Originally posted on February 23, 2019, on LindaSuskie.com
Curriculum maps have become trendy in the last few years. They’ve built into some commercial assessment management systems. But to some faculty they’re simply one more pointless chore to be completed. Why bother creating a curriculum map?
First, what is a curriculum map? It’s a simple chart identifying the key learning goals addressed in each of the curriculum’s key elements or learning activities. A curriculum map for an academic program identifies the program learning goals addressed in each program requirement. A curriculum map for a course identifies the course learning goals addressed in each learning experience and assessment.
So why are we creating curriculum maps? They’re handy tools for analyzing how well a curriculum meets many of the traits of effective curricula discussed in Chapter 5 of my book Assessing Student Learning: A Common Sense Guide:
Is the curriculum designed to ensure that every student has enough opportunity to achieve each of its key learning goals? A program curriculum map will let you know if a program learning goal is addressed only in elective courses or only in one course.
Is the curriculum appropriately coherent? Is it designed so students strengthen their achievement of program learning goals as they progress through the program? Or is attention to program learning goals scattershot and disconnected?
Does the curriculum give students ample and diverse opportunities to achieve its learning goals? Many learning goals are best achieved when students experience them in diverse settings, such as courses with a variety of foci.
Does the curriculum have appropriate, progressive rigor? Do higher-numbered courses address program learning goals on a more advanced level than introductory courses? While excessive prerequisites may be a barrier to completion, do upper-level courses have appropriate prerequisites to ensure that students in them tackle program learning goals at an appropriately advanced level?
Does the curriculum conclude with a capstone experience? Not only is this an excellent opportunity for students to integrate and synthesize their learning, but it’s an opportunity for students to demonstrate their achievement of program learning goals as they approach graduation. A program curriculum map will tell you if you have a true capstone in which students synthesize their achievement of multiple program learning goals.
Is the curriculum sufficiently focused and simple? You should be able to view the curriculum map on one piece of paper or computer screen. If you can’t do this, your curriculum is probably too complicated and therefore might be a barrier to student success.

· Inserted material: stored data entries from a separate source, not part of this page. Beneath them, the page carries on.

Computed values

gamma-MoC (P-6m2), +2% uniaxial strain along [1-100] by HSE06 -> theoretical band gap 0.00 eV; vs measured: unstrained MoC (phase not stated): band gap = 0 eV (a metal, no gap)
Ba3GeAlSn2 (No. 44), uniaxial ε_[100] = -4.5%, ε_⊥ = 0 by r2SCAN+D3(BJ) -> density of states within about 0.2 eV of the Fermi level 0.483 states/eV per atom, energy relative to the unstrained cell 17.47 meV/atom, uniaxial stress, positive in tension -3.792 GPa
CeRuAsO (No. 129) by MACE-MPA-0 (machine-learned potential) -> elastic constant C44 63.04 GPa, Poisson's ratio (Hill average) 0.277, longitudinal speed of sound in a polycrystal 5.232 km/s, transverse speed of sound in a polycrystal 2.907 km/s, elastic Debye temperature 376.3 K
CuNiO2 (No. 98), biaxially strained by +3% in the (100) plane, cell otherwise fixed by PBEsol -> theoretical band gap 0.00 eV; vs measured: CuNiO2 (phase not stated): band gap = 2.4 eV (sol-gel film, grain size 115 nm)
Sr2FePbO6 (No. 87) by HSE06 (remark: not the ground state) -> density of states within about 0.2 eV of the Fermi level 0.054 states/eV per atom, spin polarisation near the Fermi level 90.90 %, largest spin moment on one atom 3.473 μB
NdZnAl (P-62m) by r²SCAN -> net magnetic moment 1.28 μB/atom
Ni2CoAl3 (No. 123), lattice parameters set to Pt2CoAl3 values by HSE06 -> density of states within about 0.2 eV of the Fermi level 0.233 states/eV per atom
Ti4Nb4Mo4CoCu3 (No. 215) by r²SCAN -> lattice constant a 6.272 Å, density 8.053 g/cm³, mean distance to the nearest neighbour 2.702 Å
Pb4Sn3S6Se (No. 8), uniaxial [010] strain of +1% by SG4 -> energy relative to the unstrained cell 0.436 meV/atom, uniaxial stress, positive in tension 0.582 GPa
In8N3As4P (P3m1) by HSE06 -> density of states within about 0.4 eV of the Fermi level 0.074 states/eV per atom
Sr2FeCuP2 (No. 187) by MS0 (remark: not the ground state; doubtful: the cell isn't fully relaxed) -> theoretical band gap 0.00 eV
Sc2Cu2Al2InSn (No. 65) by PET-MAD-S 1.6 (machine-learned potential) -> shear modulus (Hill average) 51.19 GPa, Young's modulus (Hill average) 127.8 GPa, Poisson's ratio (Hill average) 0.248, longitudinal speed of sound in a polycrystal 5.093 km/s, transverse speed of sound in a polycrystal 2.947 km/s, elastic Debye temperature 373.2 K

Compound  Case  Theory  Remark  Result
bare Ru(0001) slab  surface Ru atom (bonded to H and 9 Ru; level with the adsorbate-free surface's top heavy atom; one of 2 alike) beside the adsorbed product of the step BH3 → BH2* + H*, θ = 0.99 nm⁻²  r2SCAN+rVV10  the product may have lower forms  d(Ru–H) 1.94 Å; smallest bonded Ru–Ru distance 2.58 Å; longest Ru-Ru bond distance 2.73 Å
clean (110)-oriented RuAl surface  surface Ru atom (bonded to H, 6 Al and 4 Ru, and to C of the adsorbate; 0.1 Å above the adsorbate-free surface's top heavy atom) beside reacted SiMe3(OMe) (split into C3H9OSi (on Al and Ru) and CH3 (on Al and Ru)), θ = 1.00 nm⁻²  r2SCAN+rVV10  other products may be lower  d(Ru–H) 2.06 Å; smallest bonded Ru–Al distance 2.55 Å; longest Ru–Al bond length 2.65 Å; smallest bonded Ru–Ru distance 2.95 Å; longest Ru-Ru bond distance 3.04 Å; d(Ru–C_ads) 2.29 Å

Is the curriculum responsive to the needs of students, employers, and society? Look at how many program learning goals are address in the program’s internship, field experience, or service learning requirement. If a number of learning goals aren’t addressed there, the learning goals may not be focusing sufficiently on what students most need to learn for post-graduation success.
(Oh, and, yes, curriculum maps can also be used to identify the best places to assess the curriculum’s learning goals—typically in courses or other requirements that students typically complete right before graduating. But I don’t think that should be the main purpose of a curriculum map, because you can figure that out without going to the trouble of creating a curriculum map.)
Program curriculum maps with the following traits can best help answer these questions.
Elective courses have no place in a curriculum map. Remember one of the purposes is to ensure that the curriculum is designed to ensure that every student has enough opportunity to achieve every learning goal. Electives don’t help with this analysis.
List program requirements, not program courses. If students can choose from any of four courses to fulfill a particular requirement, for example, group those four courses together and mark only the program learning outcomes that all four courses address.
Codes can help identify if the curriculum has appropriate, progressive rigor. Some assessment management systems require codes indicating whether a learning goal is introduced, developed further, or demonstrated in each course, rather than simply whether it’s addressed in the course.
Check off a course only if students are graded on their progress toward achieving the learning goal. Cast a suspicious eye at courses for which every program learning goal is checked off. How can those courses meaningfully address all those goals?